-------- Page extract
Kevin Carter | Getty Images News | Getty Images

Early evidence suggests that White House policy is reducing the size of the immigrant labor force, in turn contributing to a recent drawdown in the overall U.S. labor pool, according to several economists.

CNBC spoke with a range of economists from financial firms, economic research institutions and think tanks, and also reviewed recent research notes and analyses that economists have published on immigration and the job market.

If a reduction in the immigrant labor force is sustained, such a trend would be a concern for the U.S. economy, those experts have said or written.

That’s because the economy will increasingly rely on immigrants to fuel population and labor force growth given demographic trends among the U.S.-born populace, like retirements among baby boomers and lower fertility rates, they said.

The downward shift in the immigrant labor force in recent months is “definitive,” said Mark Zandi, chief economist at Moody’s.

“There’s no debate what’s going on there,” Zandi said.

‘Signs are mounting’

President Donald Trump has pursued an immigration agenda that he’s referred to as “very aggressive.”

The White House has sought to expand and expedite deportations, end birthright citizenship and restrict access to asylum, among other actions, for example. Many measures are being challenged in court.

The Trump administration is also readying a rule to end the lottery for H-1B visas — temporary work visas for college graduates in “specialty” fields like architecture, law and tech — and adopt a selection process that favors higher-wage earners.

Available data makes it hard to track what’s happening to immigration flows and the immigrant labor pool in real time, economists said.

Some point to Bureau of Labor Statistics data as one signal.

The size of the foreign-born labor force has declined by about 1.2 million people since January, to 32.1 million total people in July, BLS data shows. (Some government data distinguishes between “foreign-born” and “native-born” workers — or, immigrants versus those born in the U.S.)

Nancy Vanden Houten, lead economist at Oxford Economics, cited the data in an Aug. 1 research note.

“[S]igns are mounting that the foreign-born labor force is shrinking due to the Trump administration’s immigration policies,” she wrote.

The U.S. labor force includes all people age 16 and older who are actively working or looking for work.

The BLS’ reported decline in the foreign-born labor force has been “very dramatic” and larger than expected, said Stephen Brown, deputy chief North America economist at Capital Economics.

In July, the labor force participation rate had declined 0.3 percentage point for native-born workers compared with a year earlier, but had fallen by a much larger 1.2 percentage points for foreign-born workers, according to a J.P. Morgan analysis.

“[M]any immigrants appear to be leaving the labor force, wrote David Kelly, chief global strategist at J.P. Morgan Asset Management.

White House spokesperson Abigail Jackson said in an emailed statement that the Trump administration is committed to helping U.S. employers “ensure they have the legal workforce they need to be successful.”
----------------
▶ **What to do**:
Decide whether each statement below agrees with the article on the immigrant labor force. For each, reply yes or no and quote the deciding words of the article exactly.
1. According to BLS data, the foreign-born labor force stood at 32.1 million people in July.
2. Mark Zandi is the chief economist at Oxford Economics.
3. The J.P. Morgan analysis found that the labor force participation rate fell more for native-born workers than for foreign-born workers.
-------- Information given
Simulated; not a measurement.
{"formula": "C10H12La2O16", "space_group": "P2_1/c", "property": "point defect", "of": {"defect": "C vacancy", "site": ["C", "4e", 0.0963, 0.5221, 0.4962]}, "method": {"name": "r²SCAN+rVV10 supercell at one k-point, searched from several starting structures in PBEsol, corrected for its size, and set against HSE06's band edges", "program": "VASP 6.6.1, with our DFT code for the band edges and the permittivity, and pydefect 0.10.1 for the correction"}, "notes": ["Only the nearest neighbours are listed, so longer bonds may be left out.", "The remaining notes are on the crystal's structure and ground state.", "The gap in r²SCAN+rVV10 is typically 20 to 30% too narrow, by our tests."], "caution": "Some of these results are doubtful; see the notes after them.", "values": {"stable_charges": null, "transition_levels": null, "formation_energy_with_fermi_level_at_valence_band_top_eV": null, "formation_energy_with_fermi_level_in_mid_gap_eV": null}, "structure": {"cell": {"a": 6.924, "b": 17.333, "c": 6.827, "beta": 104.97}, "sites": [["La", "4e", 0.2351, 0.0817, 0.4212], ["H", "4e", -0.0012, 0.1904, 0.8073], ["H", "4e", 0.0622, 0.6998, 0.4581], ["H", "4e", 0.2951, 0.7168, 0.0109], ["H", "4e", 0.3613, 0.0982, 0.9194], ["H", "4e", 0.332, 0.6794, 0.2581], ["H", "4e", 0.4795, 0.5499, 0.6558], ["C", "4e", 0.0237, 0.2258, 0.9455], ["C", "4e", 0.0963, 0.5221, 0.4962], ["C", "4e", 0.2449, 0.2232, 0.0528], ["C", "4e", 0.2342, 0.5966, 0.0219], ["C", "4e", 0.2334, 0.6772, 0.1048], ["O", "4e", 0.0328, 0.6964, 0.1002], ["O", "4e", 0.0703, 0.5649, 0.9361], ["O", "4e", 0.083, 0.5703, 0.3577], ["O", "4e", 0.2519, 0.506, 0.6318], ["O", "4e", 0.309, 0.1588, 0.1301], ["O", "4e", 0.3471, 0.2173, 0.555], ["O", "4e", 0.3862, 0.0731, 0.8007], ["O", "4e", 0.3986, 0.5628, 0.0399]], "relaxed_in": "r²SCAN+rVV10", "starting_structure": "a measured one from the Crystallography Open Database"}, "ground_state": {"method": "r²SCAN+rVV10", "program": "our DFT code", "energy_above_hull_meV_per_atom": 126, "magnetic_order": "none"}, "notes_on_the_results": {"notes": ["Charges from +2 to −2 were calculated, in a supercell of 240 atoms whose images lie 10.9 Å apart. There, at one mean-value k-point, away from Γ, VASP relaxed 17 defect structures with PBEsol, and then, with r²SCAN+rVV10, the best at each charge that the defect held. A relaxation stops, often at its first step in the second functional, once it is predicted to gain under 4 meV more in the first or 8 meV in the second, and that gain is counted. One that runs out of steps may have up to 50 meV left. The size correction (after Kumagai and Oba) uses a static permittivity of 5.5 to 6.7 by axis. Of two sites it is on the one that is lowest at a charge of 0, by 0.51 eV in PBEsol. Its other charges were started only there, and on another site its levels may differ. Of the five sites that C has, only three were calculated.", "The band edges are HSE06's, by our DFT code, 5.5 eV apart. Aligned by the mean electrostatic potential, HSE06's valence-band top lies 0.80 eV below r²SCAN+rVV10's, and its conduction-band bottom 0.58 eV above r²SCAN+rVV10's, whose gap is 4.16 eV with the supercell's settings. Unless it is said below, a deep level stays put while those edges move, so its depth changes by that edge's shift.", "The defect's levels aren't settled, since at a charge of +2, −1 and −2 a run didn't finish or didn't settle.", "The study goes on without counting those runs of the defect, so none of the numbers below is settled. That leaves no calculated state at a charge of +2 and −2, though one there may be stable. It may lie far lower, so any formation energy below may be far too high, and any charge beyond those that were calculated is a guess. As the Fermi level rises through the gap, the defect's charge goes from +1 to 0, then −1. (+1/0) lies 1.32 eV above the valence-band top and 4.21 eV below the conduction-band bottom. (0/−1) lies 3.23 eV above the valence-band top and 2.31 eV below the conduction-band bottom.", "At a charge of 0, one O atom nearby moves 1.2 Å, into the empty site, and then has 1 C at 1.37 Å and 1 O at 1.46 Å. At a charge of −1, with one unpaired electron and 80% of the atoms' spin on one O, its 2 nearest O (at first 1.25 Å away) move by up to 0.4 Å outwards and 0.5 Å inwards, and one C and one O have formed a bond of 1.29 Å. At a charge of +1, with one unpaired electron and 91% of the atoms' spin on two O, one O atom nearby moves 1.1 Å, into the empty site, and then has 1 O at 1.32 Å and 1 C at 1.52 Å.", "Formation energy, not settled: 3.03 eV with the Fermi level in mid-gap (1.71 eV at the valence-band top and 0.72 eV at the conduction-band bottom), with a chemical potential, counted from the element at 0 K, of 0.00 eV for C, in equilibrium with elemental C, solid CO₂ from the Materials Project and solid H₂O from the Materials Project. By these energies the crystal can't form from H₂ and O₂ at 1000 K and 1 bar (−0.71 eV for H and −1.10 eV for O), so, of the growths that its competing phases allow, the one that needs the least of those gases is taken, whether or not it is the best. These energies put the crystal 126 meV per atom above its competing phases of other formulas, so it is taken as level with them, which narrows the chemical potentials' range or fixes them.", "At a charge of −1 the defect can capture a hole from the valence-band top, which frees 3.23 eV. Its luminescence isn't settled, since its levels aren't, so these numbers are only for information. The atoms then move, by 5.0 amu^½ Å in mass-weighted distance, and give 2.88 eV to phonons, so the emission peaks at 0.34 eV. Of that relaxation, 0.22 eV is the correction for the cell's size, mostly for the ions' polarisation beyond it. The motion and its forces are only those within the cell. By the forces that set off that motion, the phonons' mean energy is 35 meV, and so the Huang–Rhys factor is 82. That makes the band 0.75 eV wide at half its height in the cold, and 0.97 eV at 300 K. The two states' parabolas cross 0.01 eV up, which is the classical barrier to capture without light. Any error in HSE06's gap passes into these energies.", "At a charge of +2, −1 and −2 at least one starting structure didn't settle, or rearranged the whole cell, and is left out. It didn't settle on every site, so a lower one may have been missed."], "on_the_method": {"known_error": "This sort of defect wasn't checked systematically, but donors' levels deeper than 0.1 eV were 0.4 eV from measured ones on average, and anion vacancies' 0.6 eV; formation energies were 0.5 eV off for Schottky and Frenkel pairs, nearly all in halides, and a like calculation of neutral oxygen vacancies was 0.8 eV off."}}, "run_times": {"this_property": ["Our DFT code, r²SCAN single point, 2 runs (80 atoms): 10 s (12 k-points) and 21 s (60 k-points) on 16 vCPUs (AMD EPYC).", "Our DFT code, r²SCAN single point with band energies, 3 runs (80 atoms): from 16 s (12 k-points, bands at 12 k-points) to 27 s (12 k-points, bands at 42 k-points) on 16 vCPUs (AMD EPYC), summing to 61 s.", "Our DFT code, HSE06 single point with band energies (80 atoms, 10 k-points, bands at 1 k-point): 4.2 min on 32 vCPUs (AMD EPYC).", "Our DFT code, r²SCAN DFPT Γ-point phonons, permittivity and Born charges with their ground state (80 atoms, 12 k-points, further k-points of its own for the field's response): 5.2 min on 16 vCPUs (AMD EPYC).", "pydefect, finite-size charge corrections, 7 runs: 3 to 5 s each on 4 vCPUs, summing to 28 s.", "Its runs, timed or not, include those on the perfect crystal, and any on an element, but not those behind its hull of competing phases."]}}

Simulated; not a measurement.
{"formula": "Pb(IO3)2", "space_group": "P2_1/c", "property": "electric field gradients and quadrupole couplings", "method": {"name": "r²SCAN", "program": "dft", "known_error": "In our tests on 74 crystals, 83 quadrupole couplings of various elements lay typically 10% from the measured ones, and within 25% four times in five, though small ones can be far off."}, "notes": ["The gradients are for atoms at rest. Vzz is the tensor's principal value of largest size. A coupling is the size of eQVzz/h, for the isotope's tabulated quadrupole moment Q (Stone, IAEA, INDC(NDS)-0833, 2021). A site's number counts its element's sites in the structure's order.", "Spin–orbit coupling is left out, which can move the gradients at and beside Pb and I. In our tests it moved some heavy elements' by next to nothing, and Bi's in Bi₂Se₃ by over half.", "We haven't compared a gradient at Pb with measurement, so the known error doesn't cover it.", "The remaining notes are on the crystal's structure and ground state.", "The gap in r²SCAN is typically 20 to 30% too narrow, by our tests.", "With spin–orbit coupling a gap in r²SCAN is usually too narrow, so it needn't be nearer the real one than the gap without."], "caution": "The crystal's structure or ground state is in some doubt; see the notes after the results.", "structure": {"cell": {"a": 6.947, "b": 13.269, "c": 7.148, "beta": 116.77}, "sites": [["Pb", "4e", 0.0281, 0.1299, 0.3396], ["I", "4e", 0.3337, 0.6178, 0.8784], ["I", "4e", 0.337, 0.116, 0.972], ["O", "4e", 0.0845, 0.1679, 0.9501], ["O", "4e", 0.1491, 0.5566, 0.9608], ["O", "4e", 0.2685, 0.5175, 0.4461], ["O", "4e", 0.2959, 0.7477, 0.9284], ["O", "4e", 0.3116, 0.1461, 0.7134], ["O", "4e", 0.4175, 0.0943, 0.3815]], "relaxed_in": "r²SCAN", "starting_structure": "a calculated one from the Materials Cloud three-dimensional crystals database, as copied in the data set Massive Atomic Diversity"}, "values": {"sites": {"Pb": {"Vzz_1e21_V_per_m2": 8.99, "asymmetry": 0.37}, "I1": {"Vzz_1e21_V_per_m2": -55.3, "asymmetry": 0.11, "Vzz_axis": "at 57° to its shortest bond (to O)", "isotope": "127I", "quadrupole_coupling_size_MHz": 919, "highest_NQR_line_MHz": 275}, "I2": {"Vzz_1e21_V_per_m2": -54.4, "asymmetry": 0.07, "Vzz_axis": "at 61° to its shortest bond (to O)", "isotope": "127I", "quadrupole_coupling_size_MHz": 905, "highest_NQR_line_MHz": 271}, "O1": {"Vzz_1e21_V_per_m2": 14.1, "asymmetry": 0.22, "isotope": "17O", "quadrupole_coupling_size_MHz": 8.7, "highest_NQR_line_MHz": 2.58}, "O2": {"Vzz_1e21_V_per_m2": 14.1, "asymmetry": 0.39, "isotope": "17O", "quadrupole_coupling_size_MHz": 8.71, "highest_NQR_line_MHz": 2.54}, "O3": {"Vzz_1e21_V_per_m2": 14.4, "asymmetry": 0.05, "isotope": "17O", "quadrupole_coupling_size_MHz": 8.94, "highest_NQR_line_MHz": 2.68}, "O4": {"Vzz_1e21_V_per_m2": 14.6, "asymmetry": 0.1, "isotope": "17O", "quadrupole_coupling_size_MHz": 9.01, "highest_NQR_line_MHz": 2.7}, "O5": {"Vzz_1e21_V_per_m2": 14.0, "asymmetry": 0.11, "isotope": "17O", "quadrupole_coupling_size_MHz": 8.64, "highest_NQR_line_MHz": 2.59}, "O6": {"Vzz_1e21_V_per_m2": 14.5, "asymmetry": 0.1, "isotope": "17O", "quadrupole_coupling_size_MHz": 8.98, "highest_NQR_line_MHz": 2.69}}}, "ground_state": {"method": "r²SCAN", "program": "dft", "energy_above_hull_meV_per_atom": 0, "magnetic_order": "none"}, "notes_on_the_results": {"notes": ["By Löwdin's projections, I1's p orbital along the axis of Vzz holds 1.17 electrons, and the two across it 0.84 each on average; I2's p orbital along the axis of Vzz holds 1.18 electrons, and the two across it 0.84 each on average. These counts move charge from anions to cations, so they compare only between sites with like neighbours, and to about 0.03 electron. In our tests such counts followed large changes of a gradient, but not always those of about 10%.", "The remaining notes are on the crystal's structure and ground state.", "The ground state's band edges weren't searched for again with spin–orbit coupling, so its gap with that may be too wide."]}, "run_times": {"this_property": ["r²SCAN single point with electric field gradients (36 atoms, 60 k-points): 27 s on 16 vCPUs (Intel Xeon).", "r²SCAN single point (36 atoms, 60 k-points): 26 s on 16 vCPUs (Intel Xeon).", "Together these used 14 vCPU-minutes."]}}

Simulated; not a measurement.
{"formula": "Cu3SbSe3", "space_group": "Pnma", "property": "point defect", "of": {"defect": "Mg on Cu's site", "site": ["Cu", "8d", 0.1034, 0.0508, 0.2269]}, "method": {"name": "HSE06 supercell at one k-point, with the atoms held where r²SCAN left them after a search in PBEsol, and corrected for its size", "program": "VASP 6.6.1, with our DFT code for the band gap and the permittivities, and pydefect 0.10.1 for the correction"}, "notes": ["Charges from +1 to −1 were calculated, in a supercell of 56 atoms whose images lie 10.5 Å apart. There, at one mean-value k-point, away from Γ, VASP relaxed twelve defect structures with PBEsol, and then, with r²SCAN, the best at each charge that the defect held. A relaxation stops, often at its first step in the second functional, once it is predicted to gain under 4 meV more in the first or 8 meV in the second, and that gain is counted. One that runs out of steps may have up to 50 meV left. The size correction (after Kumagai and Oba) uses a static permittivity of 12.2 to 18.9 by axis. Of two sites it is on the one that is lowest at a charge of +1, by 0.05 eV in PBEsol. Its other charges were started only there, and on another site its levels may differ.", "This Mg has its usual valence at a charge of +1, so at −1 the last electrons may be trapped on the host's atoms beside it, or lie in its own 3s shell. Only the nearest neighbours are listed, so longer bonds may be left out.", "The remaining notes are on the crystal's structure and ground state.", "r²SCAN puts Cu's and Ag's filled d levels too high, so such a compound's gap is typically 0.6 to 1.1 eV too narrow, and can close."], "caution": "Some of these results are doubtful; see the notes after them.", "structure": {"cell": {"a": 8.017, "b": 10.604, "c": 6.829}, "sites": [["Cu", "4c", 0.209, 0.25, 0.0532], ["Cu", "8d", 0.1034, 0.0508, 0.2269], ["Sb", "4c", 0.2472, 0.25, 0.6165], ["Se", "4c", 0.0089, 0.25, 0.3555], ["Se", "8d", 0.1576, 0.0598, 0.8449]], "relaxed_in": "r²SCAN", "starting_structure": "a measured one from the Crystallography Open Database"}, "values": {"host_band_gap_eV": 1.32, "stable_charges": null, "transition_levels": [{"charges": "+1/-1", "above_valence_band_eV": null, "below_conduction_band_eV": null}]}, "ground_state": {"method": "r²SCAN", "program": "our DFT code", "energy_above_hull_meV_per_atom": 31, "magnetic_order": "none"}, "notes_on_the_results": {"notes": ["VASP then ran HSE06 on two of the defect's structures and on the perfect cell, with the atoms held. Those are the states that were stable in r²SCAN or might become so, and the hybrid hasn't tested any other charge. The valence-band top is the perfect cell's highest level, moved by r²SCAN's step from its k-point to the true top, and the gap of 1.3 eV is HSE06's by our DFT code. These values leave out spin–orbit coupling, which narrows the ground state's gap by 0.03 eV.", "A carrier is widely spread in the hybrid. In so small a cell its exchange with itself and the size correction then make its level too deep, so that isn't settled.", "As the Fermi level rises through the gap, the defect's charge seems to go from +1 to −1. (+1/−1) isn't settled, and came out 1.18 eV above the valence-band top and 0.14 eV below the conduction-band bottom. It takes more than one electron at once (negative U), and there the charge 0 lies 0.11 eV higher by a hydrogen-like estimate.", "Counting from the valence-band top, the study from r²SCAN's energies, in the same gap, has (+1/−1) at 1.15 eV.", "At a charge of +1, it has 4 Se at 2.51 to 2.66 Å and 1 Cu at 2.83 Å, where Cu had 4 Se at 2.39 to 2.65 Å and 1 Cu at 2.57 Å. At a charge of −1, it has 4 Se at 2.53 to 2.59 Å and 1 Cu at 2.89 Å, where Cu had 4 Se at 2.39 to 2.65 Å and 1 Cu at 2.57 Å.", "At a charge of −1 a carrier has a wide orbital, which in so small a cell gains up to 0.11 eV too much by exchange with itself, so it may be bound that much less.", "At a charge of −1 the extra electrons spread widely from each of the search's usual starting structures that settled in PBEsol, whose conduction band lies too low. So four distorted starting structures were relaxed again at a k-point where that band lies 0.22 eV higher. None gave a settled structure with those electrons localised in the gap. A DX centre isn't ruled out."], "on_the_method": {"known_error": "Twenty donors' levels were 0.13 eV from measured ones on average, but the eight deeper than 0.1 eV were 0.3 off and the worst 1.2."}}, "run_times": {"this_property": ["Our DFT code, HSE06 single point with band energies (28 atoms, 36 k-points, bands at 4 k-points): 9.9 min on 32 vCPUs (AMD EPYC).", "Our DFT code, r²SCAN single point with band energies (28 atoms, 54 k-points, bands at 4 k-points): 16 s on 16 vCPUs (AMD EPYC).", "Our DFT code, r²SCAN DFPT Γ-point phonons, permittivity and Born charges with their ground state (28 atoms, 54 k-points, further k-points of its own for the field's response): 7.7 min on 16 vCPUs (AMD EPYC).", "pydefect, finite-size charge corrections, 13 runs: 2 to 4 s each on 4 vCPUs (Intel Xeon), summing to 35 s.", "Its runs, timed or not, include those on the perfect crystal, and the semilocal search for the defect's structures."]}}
----------------
▶ **Completed task**:
1. Yes: "to 32.1 million total people in July, BLS data shows"
2. No: "Mark Zandi, chief economist at Moody’s"
3. No: "had declined 0.3 percentage point for native-born workers compared with a year earlier, but had fallen by a much larger 1.2 percentage points for foreign-born workers"